To achieve this, we need the JIT to either greatly optimize B, but not A, or just severely hurt the performance of A, but not B. The latter is not something that should happen (although it might), so we will go with the former.
Such square root. Very perform. So wow.
Let us take something very simple, say, a square root, and calculate it using Newton’s Method:
public double measureA() { double previous; double current = value / 2; do { previous = current; current = (previous + (value / previous)) / 2; } while ((previous - current) > 1e-15); return current; }
And using the standard library:
public double measureB() { for (int i = 0; i < 1_000_000; i++) ; return Math.sqrt(value); }
(The full sources are available on github)

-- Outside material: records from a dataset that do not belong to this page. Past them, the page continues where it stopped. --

crystal  space group  theory  Debye temperature (elastic) [K]
NbWPd₂Si₂  P2₁/m, no. 11  GGA-PBEsol  390.1
Cs3KRb2S6  Imm2  r²SCAN  119.2
CuAlSSe  Ama2  PET-MAD-S 1.6 (machine-learned potential)  322.0
BaHAt  P4/nmm, no. 129  GGA-PBEsol  167.1
Ti₂Ta₂Co₄Al₅Ni₃  Cm, no. 8  MACE-MPA-0 (machine-learned potential)  318.4
TaNbAs₂  Pc, no. 7  PET-MAD-S 1.6 (machine-learned potential)  383.8
Ta₂NbMo₁₃  P4/mmm, no. 123  MACE-MPA-0 (machine-learned potential)  412.4
BaSb₂P  C2/m, no. 12  PET-OMAD-S (machine-learned potential)  184.4
Cd₂Pb₂PAs₃  C2, no. 5  SevenNet-0 (machine-learned potential)  143.4
CaPdAl2Ge  Fmm2  GGA-PBEsol  392.7
Sc2Pd2Pb  P4/mbm  GGA-PBEsol  258.1
KRbSn₂SO₂  C2/m, no. 12  MACE-MPA-0 (machine-learned potential)  189.6
HgZn₄Te₅  I4̄m2, no. 119  GGA-PBEsol  200.3
Fe₄Pd₂Pt₃  Fmm2, no. 42  EAM (force field)  293.2
Ta2C  Pnma  GGA-PBEsol  446.5
Y₄SiPSe₂  P2/m, no. 10  GGA-PBEsol  371.4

When we run the benchmarks in interpeted mode, we see that our hand-written solution is far better than the standard method:
Benchmark Mode Samples Score Error Units measureA thrpt 15 2155756.679 ± 56959.916 ops/s measureB thrpt 15 135.790 ± 99.860 ops/s
Well… Of course it is, because it involves a JNI call, and everyone knows JNI calls are expensive as hell. Duh. Those stupid engineers, they cannot even get such a basic thing as a square root right… My job here is done!
But just for the sake of the argument, let me run the same thing with the JIT compiler enabled:
Benchmark Mode Samples Score Error Units measureA thrpt 15 7406433.538 ± 130914.320 ops/s measureB thrpt 15 174676301.127 ± 18372949.053 ops/s
Oh, wait. What happened? Now the performance of B has become far superior to that of A… Weird, isn’t it?
Alright, enough fooling around. I have, of course, cheated by adding the empty loop of 1,000,000 iterations in the beginning of B, which JIT has successfully eliminated as dead code. The interpreter is obviously unable to perform such a feat.
A Plausible Example
Nobody really puts dead code that dominates the execution time into their algorithms. So what we have above is clearly not a satisfying example, and we need to come up with something more realistic.
Off the top of my head, here are some optimizations that wouldn’t be considered cheating:
- Inlining
- Loop Unrolling
- Bounds Checking Elimination
- Escape Analysis